Prices fluctuate constantly for some things, such as food and gasoline, and remain about the same for others over years or even decades. Some products seem to have rapidly changing prices, but in reality the prices don't change much-it's the products that change. For example, look at personal computers. The price for a midrange personal computer has been about $2,000 for many years, despite the fact that the computer you paid $2,000 for last year can now be bought for less than half that.

Whether you are in an industry with rapidly changing prices or pricing that seems set in concrete, it's a good idea to evaluate your pricing periodically to see if you could generate some growth by tinkering with it. There are several ways to decide what your prices should be. They include matching the competition, charging whatever the market will bear, and marking up from your own costs.

Competitive pricing seeks to match what others charge for the same product or service. All pricing has to take competitors into account. When you are a small company in a large market, you will almost be forced to follow others' lead on pricing. That means pricing your product neither very far above or below what others charge. As you grow larger, you will be able to exert more independence in pricing, especially if you can differentiate your offering as exceptionally high in value. You can take the lead in pricing, forcing others to match your low prices, when you gain enough experience and volume to truly become the low-cost producer.

Using the cost-based pricing technique, you calculate what it costs to produce your goods or services-including such items as salaries and benefits, materials and supplies, and sales and overhead-and then add whatever amount you think is appropriate for your gross profit margin. Some businesses, such as those that perform repairs, have prices explicitly based on adding a preset profit margin to whatever it costs to do the job. However, customers are generally not concerned about what it costs you to provide a good or a service. So while cost have to be a consideration in your pricing, your costs are rarely justification for higher prices in the marketplace.

The main thing you should be concerned about with pricing is neither what others are charging nor what it costs you to compete. It is maintaining a proper balance of supply and demand. Simply put, if you have more business than you can handle, raise prices. If you are sitting around with nothing to do, reduce prices. If competitors follow suit, you may have to discount again until you capture enough business to sustain your operation. If you can't reduce prices enough to make money, you will have to cut costs somehow.

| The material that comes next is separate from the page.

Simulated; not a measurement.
{"material": "amorphous SiO₂/largely crystalline HfO₂ with an oxide layer of Nd", "family": "dipole layers between amorphous silica and largely crystalline hafnia", "design": {"dopant": "Nd", "codopant": null, "share": 50}, "added_cations_1e14_per_cm2": {"Nd": 7.26}, "method": "Learned potentials made this structure. NEP89 quenched the two films, and PET-MAD relaxed them, and then, with every mass set to 25 u, melted the middle of the stack at 5000 K, held it at 3200 K for 4.5 ps, cooled it to 1400 K in 9 ps and then to 100 K, and relaxed it. r²SCAN in our DFT code at 500 eV (PAW, Γ point, dipole correction) then relaxed it for up to 12 steps, towards 0.12 eV/Å. Atoms tagged 0 stayed where the potentials put them, and those tagged 2 moved as one body. The undoped stacks' and crystalline oxides' values were calculated beforehand in our DFT code, with the same PAW files. A threshold shift is the vacuum step of a blank, which is the same stack with a layer of HfO₂, less this stack's. The learned potential is poor for open 4f shells, so it melted La in place of Nd, and only the DFT relaxation tells the two apart. There Nd is trivalent, with its 4f electrons held in the core, so their levels are left out of the gap.", "check_against_measurements": "This method missed its check: for six elements, differences between mean shifts were 0.32 V off, where 0.25 was allowed and predicting no change gives 0.44. That supports a large change's direction, and not its size. The other quantities are unchecked. No measured shift was compared for Nd.", "limits": "There is no silicon channel, gate metal or fixed charge, and the layer was put at the interface by hand. The potentials have no explicit long-range electrostatics. PET-MAD's energies favour large dipoles more than r²SCAN's do, so it probably exaggerates differences between layers. The slab's free faces can set its gap. The melt's height is fixed by an assumed volume for each oxide, which the added thickness mostly repeats.", "note": "This is one small glass. Its step scatters from glass to glass by 0.6 to 1.2 V, depending on the layer, so only the mean of many is a prediction. A state's shares are as our DFT code divides it among the atoms, and another division would give other shares.", "caution": "Some of these results are doubtful; see the notes after them.", "zero_of_the_shifts": "The blank only adds HfO₂ to HfO₂, which should shift nothing, yet its vacuum step lies 0.26 ± 0.05 V from that of the stack with no layer, for an unknown cause. So the zero of these shifts is unsure by about that much, and those from the blank were mostly more negative than the measured ones.", "threshold_shift_of_all_cells_V": {"mean": -0.508, "standard_error": 0.069, "cells": 127, "mean_from_the_stack_with_no_layer": -0.242}, "r2SCAN": {"vacuum_step_hafnia_less_silica_eV": -1.593, "slab_gap_eV": 0.51, "highest_filled_state_shares": {"Si": 0.03, "O": 0.94, "Hf": 0.02, "Nd": 0.01}, "lowest_empty_state_shares": {"Si": 0.0, "O": 0.96, "Hf": 0.03, "Nd": 0.01}, "threshold_shift_V": 0.22, "largest_force_left_eV_per_angstrom": 2.236, "dopants": {"Nd": {"effective_coordination_number": 5.92, "oxygen_bond_angstrom": 2.438, "share_of_its_oxygens_on_Si": 0.53, "share_of_its_oxygens_on_Hf": 0.64}}, "Si_O_Si_bridges": 38, "oxygens_on_one_Si": 18, "O_O_bonds": 0}, "structure_from_the_learned_potentials": {"cell_angstrom": [10.5, 10.5, 29.0], "elements": "Si Si Si O Si O Si O O O O Si Si Si Si O O Si O Si Si O O Si O Si O O Si O O Si O Si O Si Si O Si Si Si O O O O O O O O Si O O O O Si O O O O O O O O O O O O O O O O O O Hf Hf O O O O O O O O O Hf O O O O O O O O Hf O O O Hf O Hf O O Hf O Hf Hf Hf O O O Hf O O Hf Hf O O Hf O O Hf Hf O O O Hf Hf O O Hf Hf O Hf O O O O Hf Hf O O Hf O O O Nd Nd O O Nd O Nd O O O O O Nd Nd O Nd O O Nd", "tags": "10111100011101110101110110100110100001000111000001010100100100000101011121111211211122212221211122121122112222222211222211212111121121211212122111111111111111111111", "positions_angstrom": [[8.634, 6.919, 11.958], [4.583, 10.281, 6.014], [4.534, 6.098, 10.525], [7.316, 0.198, 12.462], [10.325, 0.134, 10.495], [8.324, 3.891, 9.964], [7.96, 3.932, 8.399], [3.571, 0.845, 5.256], [2.392, 4.998, 7.518], [1.522, 2.755, 13.565], [5.71, 6.73, 9.576], [6.783, 3.975, 15.451], [2.43, 1.911, 5.773], [2.649, 0.914, 10.442], [4.726, 2.892, 10.393], [2.769, 10.263, 11.55], [4.439, 0.126, 7.616], [0.762, 4.131, 13.087], [9.932, 1.533, 7.272], [8.693, 3.938, 11.563], [6.738, 1.659, 12.367], [4.319, 6.796, 11.937], [4.771, 2.489, 8.794], [2.122, 8.161, 15.395], [4.796, 4.488, 10.637], [3.667, 1.329, 8.418], [3.125, 6.356, 9.656], [2.744, 3.464, 5.344], [8.448, 7.494, 6.57], [6.251, 2.588, 16.275], [3.314, 2.344, 11.061], [3.612, 7.319, 6.301], [10.112, 7.339, 12.449], [7.721, 10.218, 5.832], [0.664, 5.128, 5.652], [2.115, 6.365, 8.349], [6.062, 6.389, 8.039], [7.945, 2.771, 12.373], [2.249, 4.91, 5.893], [8.604, 1.15, 8.126], [9.87, 1.815, 5.668], [1.073, 1.086, 10.051], [0.088, 9.084, 9.895], [8.757, 7.174, 10.295], [9.361, 3.34, 5.331], [0.924, 1.578, 5.203], [7.606, 2.42, 7.941], [9.434, 7.773, 7.848], [8.337, 8.736, 5.53], [9.956, 7.689, 9.352], [4.711, 6.505, 7.179], [10.398, 4.888, 14.201], [7.852, 10.403, 7.445], [5.948, 2.067, 10.991], [9.651, 4.77, 6.074], [9.295, 4.494, 7.647], [0.73, 6.63, 9.203], [6.132, 10.405, 5.487], [3.072, 6.178, 5.244], [8.177, 5.375, 12.086], [4.128, 8.732, 5.714], [7.008, 7.414, 7.264], [8.808, 6.131, 5.74], [6.715, 4.896, 8.029], [2.352, 7.602, 7.31], [10.317, 0.051, 12.092], [8.712, 0.802, 5.089], [7.573, 7.764, 12.844], [2.51, 1.845, 7.4], [9.049, 0.741, 9.632], [5.937, 4.582, 14.228], [10.304, 3.851, 11.766], [8.636, 1.684, 23.838], [2.758, 5.765, 16.915], [8.821, 0.064, 19.649], [9.677, 7.006, 18.069], [4.543, 1.714, 20.265], [8.605, 3.434, 21.883], [7.384, 1.596, 20.207], [10.19, 1.116, 15.418], [0.951, 8.67, 23.911], [4.553, 5.186, 20.267], [9.642, 3.134, 17.685], [9.453, 5.166, 20.194], [4.76, 5.172, 22.368], [8.639, 8.676, 23.847], [8.603, 10.423, 21.891], [4.368, 6.861, 18.079], [5.88, 3.425, 22.071], [3.39, 1.676, 23.85], [8.608, 6.934, 21.882], [1.188, 7.056, 16.248], [0.635, 6.928, 22.082], [3.33, 3.45, 19.747], [3.425, 7.188, 15.347], [7.075, 5.213, 16.514], [3.391, 8.667, 23.838], [7.349, 6.925, 23.464], [4.394, 4.874, 16.353], [10.015, 5.18, 22.369], [6.796, 6.619, 18.946], [4.525, 9.7, 14.295], [7.344, 3.43, 23.464], [3.356, 6.906, 21.89], [5.737, 5.112, 18.048], [3.269, 6.92, 19.79], [10.016, 8.675, 22.381], [3.35, 10.429, 21.893], [3.351, 3.416, 21.884], [3.389, 5.163, 23.844], [10.016, 1.678, 22.376], [0.949, 1.678, 23.906], [0.946, 5.178, 23.902], [7.347, 10.427, 23.472], [0.194, 8.667, 17.423], [10.407, 10.436, 18.302], [0.628, 3.428, 22.085], [2.1, 10.423, 23.481], [6.2, 8.673, 23.895], [0.629, 10.425, 22.098], [8.818, 3.292, 19.65], [5.317, 0.735, 15.159], [6.194, 5.176, 23.893], [1.682, 4.26, 16.254], [8.636, 5.184, 23.835], [5.846, 8.522, 18.239], [6.051, 1.792, 18.735], [8.306, 3.458, 15.174], [9.953, 1.719, 20.297], [2.099, 6.919, 23.475], [8.613, 7.103, 19.709], [4.52, 8.561, 20.154], [4.759, 1.677, 22.374], [9.778, 8.71, 20.316], [6.197, 1.682, 23.897], [2.132, 2.045, 19.004], [7.521, 8.994, 19.234], [4.767, 8.671, 22.371], [8.468, 1.689, 16.198], [5.875, 10.426, 22.087], [1.971, 8.192, 19.004], [2.1, 3.424, 23.472], [5.881, 6.922, 22.073], [5.071, 0.011, 18.064], [7.335, 0.37, 15.207], [1.273, 2.042, 16.853], [8.909, 9.607, 13.808], [4.639, 3.316, 18.319], [7.039, 3.739, 18.866], [5.591, 7.592, 14.282], [1.96, 9.478, 16.348], [3.753, 3.801, 14.199], [3.447, 1.687, 15.321], [7.834, 0.931, 17.941], [6.18, 8.302, 16.359], [2.05, 5.116, 12.734], [1.68, 8.584, 13.904], [1.844, 7.298, 11.96], [2.034, 0.458, 13.657], [9.591, 8.754, 15.86], [2.921, 10.366, 19.505], [5.563, 1.902, 13.533], [2.379, 5.202, 18.884], [9.73, 5.262, 16.232]]}, "structure_after_r2SCAN": {"cell_angstrom": [10.5, 10.5, 29.0], "elements": "Si Si Si O Si O Si O O O O Si Si Si Si O O Si O Si Si O O Si O Si O O Si O O Si O Si O Si Si O Si Si Si O O O O O O O O Si O O O O Si O O O O O O O O O O O O O O O O O O Hf Hf O O O O O O O O O Hf O O O O O O O O Hf O O O Hf O Hf O O Hf O Hf Hf Hf O O O Hf O O Hf Hf O O Hf O O Hf Hf O O O Hf Hf O O Hf Hf O Hf O O O O Hf Hf O O Hf O O O Nd Nd O O Nd O Nd O O O O O Nd Nd O Nd O O Nd", "tags": "10111100011101110101110110100110100001000111000001010100100100000101011121111211211122212221211122121122112222222211222211212111121121211212122111111111111111111111", "positions_angstrom": [[8.68, 6.94, 11.88], [4.583, 10.281, 6.014], [4.502, 6.071, 10.507], [7.3, 0.163, 12.175], [10.376, 0.184, 10.394], [8.375, 3.903, 9.956], [7.96, 3.932, 8.399], [3.571, 0.845, 5.256], [2.392, 4.998, 7.518], [1.515, 2.901, 13.713], [5.709, 6.664, 9.594], [7.115, 4.319, 14.864], [2.43, 1.911, 5.773], [2.7, 0.764, 10.346], [4.726, 2.854, 10.389], [2.741, 9.98, 11.309], [4.439, 0.126, 7.616], [0.932, 4.259, 12.968], [9.932, 1.533, 7.272], [8.802, 3.921, 11.525], [6.792, 1.674, 12.238], [4.341, 6.896, 11.877], [4.771, 2.489, 8.794], [2.107, 8.56, 15.063], [4.651, 4.447, 10.723], [3.667, 1.329, 8.418], [3.112, 6.378, 9.668], [2.744, 3.464, 5.344], [8.448, 7.494, 6.57], [6.599, 3.037, 15.851], [3.418, 2.104, 11.164], [3.612, 7.319, 6.301], [10.102, 7.565, 12.331], [7.721, 10.218, 5.832], [0.664, 5.128, 5.652], [2.115, 6.365, 8.349], [6.062, 6.389, 8.039], [8.069, 2.71, 12.313], [2.249, 4.91, 5.893], [8.604, 1.15, 8.126], [9.87, 1.815, 5.668], [1.152, 1.082, 9.939], [0.08, 9.118, 9.861], [8.731, 7.185, 10.239], [9.361, 3.34, 5.331], [0.924, 1.578, 5.203], [7.606, 2.42, 7.941], [9.434, 7.773, 7.848], [8.337, 8.736, 5.53], [9.961, 7.707, 9.335], [4.711, 6.505, 7.179], [10.712, 5.34, 13.923], [7.852, 10.403, 7.445], [6.08, 2.167, 10.86], [9.651, 4.77, 6.074], [9.295, 4.494, 7.647], [0.75, 6.664, 9.248], [6.132, 10.405, 5.487], [3.072, 6.178, 5.244], [8.362, 5.378, 12.081], [4.128, 8.732, 5.714], [7.008, 7.414, 7.264], [8.808, 6.131, 5.74], [6.715, 4.896, 8.029], [2.352, 7.602, 7.31], [10.392, 0.221, 11.991], [8.712, 0.802, 5.089], [7.599, 7.792, 12.755], [2.51, 1.845, 7.4], [9.062, 0.782, 9.63], [6.173, 4.648, 13.631], [10.411, 3.81, 11.756], [8.975, 2.293, 23.15], [2.926, 6.139, 16.309], [9.078, 0.689, 19.016], [9.618, 7.678, 17.298], [4.858, 2.322, 19.568], [8.944, 4.044, 21.195], [7.687, 2.26, 19.505], [10.344, 0.954, 14.967], [1.29, 9.279, 23.223], [4.875, 5.796, 19.564], [9.841, 3.498, 17.111], [9.697, 5.797, 19.437], [5.099, 5.781, 21.679], [8.978, 9.285, 23.159], [8.942, 11.032, 21.203], [4.549, 7.437, 17.371], [6.219, 4.034, 21.383], [3.729, 2.286, 23.161], [8.947, 7.543, 21.194], [1.302, 7.528, 16.093], [0.974, 7.537, 21.394], [3.58, 4.04, 19.095], [3.28, 7.485, 14.641], [7.349, 5.685, 15.79], [3.73, 9.276, 23.15], [7.688, 7.534, 22.776], [4.647, 5.456, 15.627], [10.355, 5.789, 21.681], [6.984, 7.242, 18.167], [4.355, 9.945, 13.854], [7.683, 4.039, 22.776], [3.695, 7.515, 21.201], [5.962, 5.677, 17.326], [3.569, 7.472, 19.147], [10.355, 9.284, 21.692], [3.689, 11.038, 21.205], [3.69, 4.025, 21.196], [3.728, 5.772, 23.156], [10.355, 2.287, 21.688], [1.288, 2.287, 23.218], [1.285, 5.787, 23.213], [7.686, 11.036, 22.784], [0.593, 9.181, 17.448], [10.852, 11.128, 17.822], [0.967, 4.037, 21.397], [2.439, 11.032, 22.793], [6.539, 9.282, 23.207], [0.968, 11.034, 21.41], [9.044, 3.872, 19.045], [5.371, 0.644, 15.014], [6.534, 5.785, 23.205], [1.841, 4.604, 15.956], [8.975, 5.793, 23.146], [6.066, 9.097, 17.722], [6.322, 2.442, 18.038], [8.661, 3.791, 14.697], [10.222, 2.321, 19.648], [2.438, 7.528, 22.786], [8.731, 7.679, 19.075], [4.841, 9.164, 19.436], [5.098, 2.286, 21.685], [10.118, 9.232, 19.446], [6.536, 2.292, 23.208], [2.437, 2.613, 18.365], [7.661, 9.574, 18.86], [5.106, 9.28, 21.683], [8.628, 1.935, 15.6], [6.214, 11.036, 21.399], [2.22, 8.857, 18.634], [2.439, 4.033, 22.784], [6.22, 7.531, 21.385], [5.258, 0.632, 17.344], [7.488, 0.716, 14.656], [1.455, 2.347, 16.313], [9.009, 9.692, 13.418], [4.852, 3.937, 17.63], [7.287, 4.384, 18.204], [5.495, 7.882, 13.779], [2.236, 9.882, 16.011], [4.072, 3.807, 13.882], [3.596, 1.84, 15.118], [8.013, 1.253, 17.332], [6.121, 9.124, 15.75], [2.266, 5.069, 12.446], [1.389, 8.943, 13.676], [1.869, 7.378, 11.925], [2.272, 0.596, 13.365], [9.902, 9.856, 15.768], [3.299, 11.028, 18.879], [5.605, 1.939, 13.356], [2.598, 5.807, 18.353], [9.933, 5.555, 15.933]]}, "notes_on_the_results": {"known_limit": "Where our DFT code holds a lanthanide's 4f shell in the core, it uses pslibrary's PAW files with an added f projector. That projector was set by agreement with VASP, so a repeat in VASP isn't wholly independent. "}, "run_times": ["melt and quench of 2 cells with the learned potential PET-MAD, 64 runs (164 atoms): 2,869 to 5,592 s each on 4 vCPUs (AMD EPYC, Intel Xeon).", "r²SCAN relaxation in our DFT code, 127 runs (164 atoms): 146 to 1,504 s each on 16 vCPUs (AMD EPYC, Intel Xeon).", "HSE06 single point in our DFT code, 4 runs (164 atoms): 504 to 680 s each on 16 vCPUs (AMD EPYC, Intel Xeon)."]}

Various tactics can be used within these strategies. Skimming is the practice of charging high prices, usually for new products, to take advantage of the willingness of early adopters to pay more. Skimming can allow you to recoup development costs of new products and services. Buying market share is what companies call it when they charge initially low prices with the intent of getting people to try their product and, hopefully, like it enough to pay more for it later on.

Managing the competing interests of supply, demand, cost and competition is a lot to ask. But pricing is up to the challenge. Finding the sweet spot between your cost and the highest price customers will tolerate, given existing competition, requires near-constant tinkering with prices, observation of the results, and frequent analysis of what you could do better.